North American Network Operators Group|
Date Prev | Date Next | Date Index | Thread Index | Author Index | Historical
Limits of reliability or is 99.999999999% realistic
On Fri, 24 November 2000, Roeland Meyer wrote: > After all the discussion that we had on the Datacenter list, I am surprised > at this. You'd think that they'd have redundant PS's with redundant UPS's. There are interesting electrical faults which will kill redundant UPSes and redundant power supplies. However, I don't know if Sprint uses redudant power supplies, or had a failure affecting multiple power supplies on the STP. They use Compaq/Tandem NonStop hardware for their SCPs. After previous power problems at Sprint COs (i.e. Kansas City) which affected my service, I've asked my Sprint sales person what happened. He was never able to get anyone to call me back with an answer. > For the internet, I see an amazing number of systems with no redundancy > whatsoever. Of course, the first hardware failure usually corrects the > problem, at the cost of substantial down-time.
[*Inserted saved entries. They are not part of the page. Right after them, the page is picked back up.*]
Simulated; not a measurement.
{"formula": "Ni6IrZn5", "space_group": "Immm", "property": "Mössbauer parameters", "of": {"nucleus": "193Ir"}, "method": {"name": "r²SCAN", "program": "our DFT code", "known_error": "In our tests its isomer shifts missed 7 measured ones by 0.12 mm/s on average, of a range of 2.5, but none was in an alloy."}, "notes": ["The parameters are for atoms at rest. They are calculated with harder PAW data than usual. Velocities are for the γ ray of 73 keV. The splitting has the sign of eQVzz, for the ground level's tabulated quadrupole moment Q of +751 mb (Stone, IAEA, INDC(NDS)-0833, 2021).", "The isomer shift is against Ir metal, from the density at the nucleus by a straight line that is fitted to the measured shifts of 7 sites. So few sites make the known error itself unsure, and five of them are complex ions, which we calculated in salts of our own choice. We have compared this nucleus's splitting with measurement in only one oxide, where they agreed.", "Spin–orbit coupling is left out, which can move the gradients at and beside Ir. In our tests it moved some heavy elements' by next to nothing, and Bi's in Bi₂Se₃ by over half.", "In our repeats, our DFT code's and VASP's largest splittings of this nucleus differed by over a quarter in 8 of 34 crystals."], "structure": {"cell": {"a": 3.757, "b": 6.767, "c": 11.102}, "sites": [["Ni", "4g", 0, 0.2583, 0], ["Ni", "8l", 0, 0.2429, 0.3329], ["Ir", "2b", 0, 0.5, 0.5], ["Zn", "2c", 0.5, 0.5, 0], ["Zn", "4i", 0, 0, 0.1624], ["Zn", "4j", 0.5, 0, 0.3306]], "relaxed_in": "r²SCAN", "starting_structure": "a calculated one from the Alexandria database"}, "values": {"sites": {"Ir": {"isomer_shift_mm_per_s": 0.49}}}, "ground_state": {"method": "r²SCAN", "program": "our DFT code", "energy_above_hull_meV_per_atom": 40, "magnetic_order": "none"}, "notes_on_the_results": {"notes": ["By Löwdin's projections, Ir's d orbitals hold 8.30 electrons, and dxy + dx²−y² − (dxz + dyz)/2 − dz² is +0.08, with z along the axis of Vzz. These counts move charge from anions to cations, so they compare only between sites with like neighbours, and to about 0.03 electron. A positive imbalance makes Vzz more positive, but uneven p orbitals, which aren't counted, often outweigh it."]}, "run_times": {"this_property": ["Our DFT code, r²SCAN single point with electric field gradients, 2 runs (12 atoms, 800 eV cutoff): 44 s (675 k-points) and 88 s (1,296 k-points) on 16 vCPUs.", "Our DFT code, r²SCAN single point (12 atoms, 800 k-points): 1.8 min on 16 vCPUs (AMD EPYC).", "Together these used 64 vCPU-minutes."]}}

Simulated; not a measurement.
{"formula": "Cr2Ni9Ga", "space_group": "P4/mmm", "property": "Bader charges", "method": {"name": "r²SCAN, with Bader's analysis of the density", "program": "our DFT code", "known_error": "In our tests on over 100 crystals, our DFT code's and VASP's mean charges of an element differed by 0.01 e in the median, and by about 0.3 e at most, in perchlorates, where our DFT code's match a calculation with all the electrons."}, "notes": ["Sites are numbered by element in the order of the structure's list, and are given only where an element's atoms differ by 0.05 e or more.", "A Bader charge is not an oxidation state: in a salt it's usually smaller, and in an alloy it also counts how the atoms share the space.", "Our own script averages the atoms' charges, and gives any maximum of the density on a bond between two like atoms of a non-metal or metalloid to those atoms.", "Electrons between the atoms, as in an electride, count as an atom's unless the density has a maximum there.", "The remaining notes are on the crystal's structure and ground state.", "r²SCAN puts the magnetic metals Cr, Fe and Co too low in energy beside many of their compounds, so one that has been made can seem unstable, most of all where that element is among its competing phases.", "r²SCAN can give a metal moments that are too large, or that the real one lacks, and can choose the wrong order."], "values": {"mean_charges_e": {"Cr": 0.85, "Ni": -0.24, "Ga": 0.44}, "charges_of_unlike_sites_e": {"Ni1": -0.15, "Ni2": -0.28, "Ni3": -0.28, "Ni4": -0.22}, "mean_basin_volumes_Å3": {"Cr": 9.7, "Ni": 11.3, "Ga": 10.9}}, "structure": {"cell": {"a": 3.524, "c": 10.62}, "sites": [["Cr", "2g", 0, 0, 0.3329], ["Ni", "1c", 0.5, 0.5, 0], ["Ni", "2e", 0, 0.5, 0.5], ["Ni", "2h", 0.5, 0.5, 0.3324], ["Ni", "4i", 0, 0.5, 0.1674], ["Ga", "1a", 0, 0, 0]], "relaxed_in": "r²SCAN", "starting_structure": "a calculated one from the Alexandria database"}, "ground_state": {"method": "r²SCAN", "program": "our DFT code", "energy_above_hull_meV_per_atom": 15, "magnetic_order": "ferrimagnetic"}, "run_times": {"this_property": ["Our DFT code, r²SCAN single point with Bader charges (12 atoms, 800 k-points, spin-polarised): 58 s on 16 vCPUs (AMD EPYC)."]}}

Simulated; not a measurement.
{"formula": "Pd2HfSb", "space_group": "P6_3/mmc", "property": "Bader charges", "method": {"name": "r²SCAN, with Bader's analysis of the density", "program": "our DFT code", "known_error": "In our tests on over 100 crystals, our DFT code's and VASP's mean charges of an element differed by 0.01 e in the median, and by about 0.3 e at most, in perchlorates, where our DFT code's match a calculation with all the electrons."}, "notes": ["A Bader charge is not an oxidation state: in a salt it's usually smaller, and in an alloy it also counts how the atoms share the space.", "Our own script averages the atoms' charges, and gives any maximum of the density on a bond between two like atoms of a non-metal or metalloid to those atoms.", "Electrons between the atoms, as in an electride, count as an atom's unless the density has a maximum there.", "The values leave out spin–orbit coupling."], "structure": {"cell": {"a": 4.431, "c": 8.695}, "sites": [["Pd", "4f", "1/3", "2/3", 0.5951], ["Hf", "2c", "1/3", "2/3", 0.25], ["Sb", "2a", 0, 0, 0]], "relaxed_in": "r²SCAN", "starting_structure": "a guess, made by putting other elements into another crystal's structure, and relaxing or resizing it with learned potentials"}, "values": {"mean_charges_e": {"Pd": -0.89, "Hf": 1.8, "Sb": -0.01}, "mean_basin_volumes_Å3": {"Pd": 18.8, "Hf": 14.5, "Sb": 21.7}}, "ground_state": {"method": "r²SCAN", "program": "our DFT code", "energy_above_hull_meV_per_atom": 131, "magnetic_order": "none"}, "run_times": {"this_property": ["Our DFT code, r²SCAN single point with Bader charges (8 atoms, 726 k-points): 49 s on 4 vCPUs (Intel Xeon)."]}}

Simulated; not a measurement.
{"formula": "Y6CuBr10", "space_group": "P-1", "property": "electric field gradients and quadrupole couplings", "method": {"name": "r²SCAN+rVV10", "program": "dft", "known_error": "In our tests on 74 crystals, 83 quadrupole couplings of various elements lay typically 10% from the measured ones, and within 25% four times in five, though small ones can be far off."}, "notes": ["The gradients are for atoms at rest. Vzz is the tensor's principal value of largest size. A coupling is the size of eQVzz/h, for the isotope's tabulated quadrupole moment Q (Stone, IAEA, INDC(NDS)-0833, 2021). A site's number counts its element's sites in the structure's order."], "caution": "Some of these results are doubtful; see the notes after them.", "values": {"sites": {"Y1": {"Vzz_1e21_V_per_m2": -7.42, "asymmetry": 0.13}, "Y2": {"Vzz_1e21_V_per_m2": -8.34, "asymmetry": 0.2}, "Y3": {"Vzz_1e21_V_per_m2": -8.62, "asymmetry": 0.44}, "Cu": {"Vzz_1e21_V_per_m2": -0.8, "asymmetry": 0.71, "Vzz_axis": "at 70° to its shortest bond (to Y)", "isotope": "63Cu", "quadrupole_coupling_size_MHz": 4.25, "highest_NQR_line_MHz": 2.3}, "Br1": {"Vzz_1e21_V_per_m2": -11.8, "asymmetry": 0.81, "isotope": "79Br", "quadrupole_coupling_size_MHz": 88.1, "highest_NQR_line_MHz": 48.6}, "Br2": {"Vzz_1e21_V_per_m2": 2.37, "asymmetry": 0.24, "isotope": "79Br", "quadrupole_coupling_size_MHz": 17.7, "highest_NQR_line_MHz": 8.92}, "Br3": {"Vzz_1e21_V_per_m2": -11.7, "asymmetry": 0.8, "isotope": "79Br", "quadrupole_coupling_size_MHz": 87.5, "highest_NQR_line_MHz": 48.2}, "Br4": {"Vzz_1e21_V_per_m2": -6.53, "asymmetry": 0.01, "isotope": "79Br", "quadrupole_coupling_size_MHz": 48.8, "highest_NQR_line_MHz": 24.4}, "Br5": {"Vzz_1e21_V_per_m2": 4.88, "asymmetry": 0.11, "isotope": "79Br", "quadrupole_coupling_size_MHz": 36.4, "highest_NQR_line_MHz": 18.3}}}, "structure": {"cell": {"a": 7.089, "b": 8.965, "c": 8.985, "alpha": 108.26, "beta": 97.15, "gamma": 105.64}, "sites": [["Y", "2i", 0.027, 0.6944, 0.9039], ["Y", "2i", 0.123, 0.0404, 0.7438], ["Y", "2i", 0.3761, 0.1399, 0.1802], ["Cu", "1a", 0, 0, 0], ["Br", "2i", 0.0897, 0.3694, 0.8175], ["Br", "2i", 0.1976, 0.7265, 0.6335], ["Br", "2i", 0.2723, 0.0874, 0.4641], ["Br", "2i", 0.3714, 0.4669, 0.2757], ["Br", "2i", 0.449, 0.8141, 0.0918]], "relaxed_in": "r²SCAN+rVV10", "starting_structure": "a guess, made by putting other elements into another crystal's structure, and relaxing or resizing it with learned potentials"}, "ground_state": {"method": "r²SCAN+rVV10", "program": "dft", "energy_above_hull_meV_per_atom": 4, "magnetic_order": "none"}, "notes_on_the_results": {"notes": ["At Cu, a coarser mesh of k-points changes the gradient by 15%.", "By Löwdin's projections, Cu's d orbitals hold 9.53 electrons, and dxy + dx²−y² − (dxz + dyz)/2 − dz² is 0.00, with z along the axis of Vzz. These counts move charge from anions to cations, so they compare only between sites with like neighbours, and to about 0.03 electron. A positive imbalance makes Vzz more positive, but uneven p orbitals, which aren't counted, often outweigh it.", "At Y1, Y2, Y3, Br1, Br2, Br3, Br4 and Br5, a coarser mesh of k-points may change the gradient by up to a quarter, or by 0.04 × 10²¹ V/m² where it is small.", "Where the asymmetry is near 1, Vzz's sign and axis say little."]}, "run_times": {"this_property": ["r²SCAN+rVV10 single point with electric field gradients, 2 runs (17 atoms): 63 s (200 k-points) and 83 s (378 k-points) on 16 vCPUs (Intel Xeon).", "r²SCAN+rVV10 single point (17 atoms, 200 k-points): 22 s on 16 vCPUs (AMD EPYC).", "Together these used 45 vCPU-minutes."]}}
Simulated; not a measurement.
{"formula": "La4GeSe2S", "space_group": "Imma", "property": "electric field gradients and quadrupole couplings", "method": {"name": "r²SCAN+rVV10", "program": "dft", "known_error": "In our tests on 74 crystals, 83 quadrupole couplings of various elements lay typically 10% from the measured ones, and within 25% four times in five, though small ones can be far off."}, "notes": ["The gradients are for atoms at rest. Vzz is the tensor's principal value of largest size. A coupling is the size of eQVzz/h, for the isotope's tabulated quadrupole moment Q (Stone, IAEA, INDC(NDS)-0833, 2021). A site's number counts its element's sites in the structure's order."], "caution": "Some of these results are doubtful; see the notes after them.", "values": {"sites": {"La1": {"Vzz_1e21_V_per_m2": -6.0, "asymmetry": 0.02, "Vzz_axis": "along c (along its bonds to Ge and Se)", "isotope": "139La", "quadrupole_coupling_size_MHz": 29.9, "highest_NQR_line_MHz": 6.4}, "La2": {"Vzz_1e21_V_per_m2": 5.97, "asymmetry": 0.16, "Vzz_axis": "along c (along its bonds to S and Se)", "isotope": "139La", "quadrupole_coupling_size_MHz": 29.7, "highest_NQR_line_MHz": 6.35}, "Ge": {"Vzz_1e21_V_per_m2": 0.62, "asymmetry": 0.93, "isotope": "73Ge", "quadrupole_coupling_size_MHz": 2.93, "highest_NQR_line_MHz": 0.452}, "Se1": {"Vzz_1e21_V_per_m2": -1.99, "asymmetry": 0.58}, "Se2": {"Vzz_1e21_V_per_m2": -2.24, "asymmetry": 0.18}, "S": {"Vzz_1e21_V_per_m2": -0.86, "asymmetry": 0.6, "isotope": "33S", "quadrupole_coupling_size_MHz": 1.44, "highest_NQR_line_MHz": 0.761}}}, "structure": {"cell": {"a": 8.592, "b": 8.62, "c": 12.167}, "sites": [["La", "8h", 0, 0.0073, 0.7542], ["La", "8i", 0.2441, 0.25, 0.9967], ["Ge", "4a", 0, 0, 0], ["Se", "4b", 0, 0, 0.5], ["Se", "4c", 0.25, 0.25, 0.25], ["S", "4d", 0.25, 0.25, 0.75]], "relaxed_in": "r²SCAN+rVV10", "starting_structure": "a calculated one from the Alexandria database"}, "ground_state": {"method": "r²SCAN+rVV10", "program": "dft", "energy_above_hull_meV_per_atom": 9, "magnetic_order": "none"}, "notes_on_the_results": {"notes": ["At Ge, Se1, Se2 and S, a coarser mesh of k-points may change the gradient by up to a quarter, or by 0.04 × 10²¹ V/m² where it is small.", "Where the asymmetry is near 1, Vzz's sign and axis say little."]}, "run_times": {"this_property": ["r²SCAN+rVV10 single point with electric field gradients, 2 runs (16 atoms): 21 s (192 k-points) and 28 s (432 k-points) on 16 vCPUs (AMD EPYC)."]}}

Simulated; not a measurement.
{"material": "Al₀.₀₆₂₅Ga₀.₉₃₇₅N/In₀.₁₈₇₅Al₀.₆₂₅Ga₀.₁₈₇₅N on GaN(0001)", "family": "junctions of wurtzite nitrides and oxides", "design": {"substrate": "GaN", "face": "0001", "first": "Al0.0625Ga0.9375N", "second": "In0.1875Al0.625Ga0.1875N"}, "method": "VASP, version 6.6.1. Each layer is strained to the substrate's lattice and relaxed in r²SCAN+rVV10, an alloy as one quasirandom cell of 32 atoms. Its band edges are HSE06's, plus the shift that spin–orbit coupling gives the valence edge at Γ in r²SCAN. An alloy's conduction edge is the centre of its lowest valley, by our own unfolding of the cell's states. A cubic alloy's valence edge comes from the centre of its cell's three top levels, which our own code splits again by the standard three-band formula, with the parent crystals' calculated splitting under that strain and the cell's own strength of spin–orbit coupling. A superlattice of the two, of 24 to 128 atoms and relaxed in r²SCAN, lines them up by the electrostatic potential at its inner atoms. Our own optimiser moves the atoms, and a step whose electrons don't converge is discarded and repeated with another algorithm.", "check_against_measurements": {"summary": "Against ten measured wurtzite junctions, all with GaN or ZnO as one side, changes in the barrier for holes were worse than predicting none. That comes from ScAlN on GaN, which missed a second-hand value (Jin et al., 2020, as quoted by Lonergan et al., 2026) by 0.79 eV. Our DFT code gives the same barrier within 0.01, and the cause is unchecked. Scandium was left out of these rules after that was seen. The other nine missed by 0.07 on average, where their measured barriers average only 0.11 and none is over 0.25, so they miss the bar too. Of four barriers for electrons, two came out at about half the measured value, and one at over twice it. Larger barriers are unchecked, and the gaps weren't scored.", "properties": {"barrier for electrons": {"bar": "missed, with only four measured junctions against the six needed, which were 0.18 eV off on barriers that average 0.33", "least_change_taken_as_resolved": "0.35 eV"}, "barrier for holes": {"bar": "missed, with an error in a change of 0.25 eV, or 0.09 without one junction with scandium, where predicting no change has 0.17 and the bar is half of that", "least_change_taken_as_resolved": "0.35 eV"}}, "failed": {"barrier for holes, counting one junction with scandium, which was then left out of the family": "an error in a change of 0.25 eV, against a bar of 0.09 and 0.17 for predicting no change"}}, "no_result": "The superlattice's relaxation did not settle.", "run_times": ["r²SCAN+rVV10 relaxation of a strained layer in VASP, 2 runs (32 atoms): 921 to 1,335 s each on 16 vCPUs (AMD EPYC, Intel Xeon).", "r²SCAN and HSE06 levels of a strained layer in VASP, 2 runs (32 atoms): 1,103 to 3,605 s each on 16 vCPUs (AMD EPYC).", "r²SCAN levels of a strained layer, without and with spin–orbit coupling, in VASP, 2 runs (32 atoms): 487 to 864 s each on 16 vCPUs (AMD EPYC, Intel Xeon).", "r²SCAN relaxation of the superlattice in VASP, 3 runs (96 atoms): 4,612 to 9,029 s each on 60 vCPUs (AMD EPYC)."]}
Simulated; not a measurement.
{"formula": "Ca3Cu6Ga2", "space_group": "Im-3m", "property": "orbital make-up of the electronic states", "method": {"name": "r²SCAN, with Löwdin's projections of the states", "program": "our DFT code", "known_error": "In our tests on 61 crystals, our DFT code and VASP agreed within 0.05 eV on a centre and 1 point on a share nine times in ten, but another choice of orbitals often changes a share by 10 to 60% of itself, and typically moves a centre by 0.1 eV, or by 0.3 for an early metal's d and 0.7 for a metal's p."}, "notes": ["Our DFT code projects the states on free atoms' orbitals, made orthogonal by Löwdin's method, and our own script averages over energy, so counts and shares are approximate.", "A shell's centre is the mean energy of the middle 80% of its filled states, over all its element's atoms, and its marks are the means around their 10% and 90% points. Its count includes its share of the bonds, so a formally empty shell has one too.", "Energies are from the Fermi level, and states are counted down to −12 eV, or −17 for Ga 4s and Ga 4p. A shell may have gaps between its marks, so its centre is a mean and needn't be a level. Weight in a distant band can pull a mark far out, and the centre too.", "Densities of states are of both spins, and are converged to about 5%, except beside narrow peaks and in dips. Those at the Fermi level are averaged over about 0.1 eV, so beside a steep edge they take in its tail.", "The rest of the states lies in shells that aren't named, such as most elements' outer s, or in no orbital, as between the atoms. Most metals' empty p shells aren't projected on, so their neighbours' counts and shares take in part of that weight.", "The empty d shell of Ca is projected on for the shares, and not for the counts.", "The d shell of Ca is wide enough to take in part of the neighbours' states, so its weight at the Fermi level can be too high."], "values": {"filled_shells": {"Cu 3d": {"electrons_per_atom": 9.8, "centre_eV": -3.19, "lower_mark_eV": -4.0, "upper_mark_eV": -2.4}, "Ga 4s": {"electrons_per_atom": 1.5, "centre_eV": -6.69, "lower_mark_eV": -8.5, "upper_mark_eV": -1.8}, "Ga 4p": {"electrons_per_atom": 3.2, "centre_eV": -2.61, "lower_mark_eV": -5.4, "upper_mark_eV": -0.3}}, "states_at_the_fermi_level_per_eV_per_atom": 0.57, "mean_states_per_eV_per_atom_in_ranges_from_the_fermi_level": {"−1.5 to 0 eV": 0.42, "−0.3 to 0 eV": 0.51, "0 to 0.3 eV": 0.52, "0 to 1.5 eV": 0.39}, "shares_at_the_fermi_level_percent": {"Ga 4p": 37, "Ca 3d": 28, "Cu 3d": 13, "Ga 4s": 1, "the rest": 21}, "states_at_the_fermi_level_per_eV_per_atom_of_its_element": {"Ca 3d": 0.59, "Cu 3d": 0.14, "Ga 4s": 0.033, "Ga 4p": 1.16}}, "structure": {"cell": {"a": 9.163}, "sites": [["Ca", "12e", 0.2894, 0, 0], ["Cu", "24h", 0, 0.3289, 0.3289], ["Ga", "8c", 0.25, 0.25, 0.25]], "relaxed_in": "r²SCAN", "starting_structure": "a calculated one from the Alexandria database"}, "ground_state": {"method": "r²SCAN", "program": "our DFT code", "energy_above_hull_meV_per_atom": 54, "magnetic_order": "none"}, "notes_on_the_results": {"notes": ["Within 1.5 eV of the Fermi level the density of states, per eV and atom and averaged over about 0.1 eV, is highest (0.66) at +0.45 eV. It stays above half of that from −0.93 to +0.72 eV. Within 1.5 eV of the Fermi level it is lowest (0.12) at +1.05 eV."]}, "run_times": {"this_property": ["Our DFT code, r²SCAN single point with density of states, 2 runs (22 atoms, 6×6×6 k-mesh, 10×10×10 k-mesh for the density of states): 35 to 54 s each on 16 vCPUs (Intel Xeon).", "Of these, the runs added for the analysis of the shells (methods run: r²SCAN) used 14 vCPU-minutes.", "Of these, the runs added for the analysis of the Fermi level (methods run: r²SCAN) used 9.3 vCPU-minutes.", "A calculation may also rest on runs that weren't added for it."]}}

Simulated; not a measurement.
{"formula": "CaScZnGa", "space_group": "F-43m", "property": "Bader charges", "method": {"name": "r²SCAN, with Bader's analysis of the density", "program": "our DFT code", "known_error": "In our tests on over 100 crystals, our DFT code's and VASP's mean charges of an element differed by 0.01 e in the median, and by about 0.3 e at most, in perchlorates, where our DFT code's match a calculation with all the electrons."}, "notes": ["A Bader charge is not an oxidation state: in a salt it's usually smaller, and in an alloy it also counts how the atoms share the space.", "Our own script averages the atoms' charges, and gives any maximum of the density on a bond between two like atoms of a non-metal or metalloid to those atoms.", "Electrons between the atoms, as in an electride, count as an atom's unless the density has a maximum there."], "structure": {"cell": {"a": 6.957}, "sites": [["Ca", "4a", 0, 0, 0], ["Sc", "4b", 0.5, 0.5, 0.5], ["Zn", "4c", 0.25, 0.25, 0.25], ["Ga", "4d", 0.75, 0.75, 0.75]], "relaxed_in": "r²SCAN", "starting_structure": "a calculated one from the Alexandria database"}, "values": {"mean_charges_e": {"Ca": 1.28, "Sc": 1.4, "Zn": -1.07, "Ga": -1.62}, "mean_basin_volumes_Å3": {"Ca": 13.4, "Sc": 13.9, "Zn": 26.0, "Ga": 30.8}}, "ground_state": {"method": "r²SCAN", "program": "our DFT code", "energy_above_hull_meV_per_atom": 85, "magnetic_order": "none"}, "repeats": [{"of": "Bader's analysis", "report": ["The program critic2 divided VASP's r²SCAN density of our DFT code's structure among the atoms by Bader's method.", "Bader charges, in e, as each element's mean: Ca +1.28, Sc +1.39, Zn −1.06 and Ga −1.61."]}], "run_times": {"this_property": ["Our DFT code, r²SCAN single point with Bader charges (4 atoms, 14×14×14 k-mesh): 15 s on 4 vCPUs (AMD EPYC)."]}}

But many second-tier ISPs and > dot-coms are still operating on brand-new equipment that hasn't started > hitting its MTBF specs yet and they don't even have a clue on their MTTR > ratings. In the next few years, I expect to see a lot more failures, as the > equipment starts to age. I'm not sure that is true. Brand new electronic equipment tends to have a period of infant mortality. If it survives, it tends to be reliable for a fairly long period of time. I had customers still using Proteon routers 10 years after Proteon discontinued the model. However scaling requires most dot-coms to replace/upgrade their equipment every few months, so they are always dealing with infant mortality. But back to my question. What is the real requirement? Amazon.COM had system problems on Friday, and their site was unusuable for 30 minutes, definitely not 99.999%. But what did that really mean? The FAA loses its radar for several hours in various parts of the country. What did that really mean? Essentially every system given as an example of "high- availability, high-reliability" I've looked at, doesn't hold up under close examination. Is 99.999% just F.U.D. created by consultants? Instead of pretending we can build systems which will never fail, should we work on a realistic understanding of what can be delivered?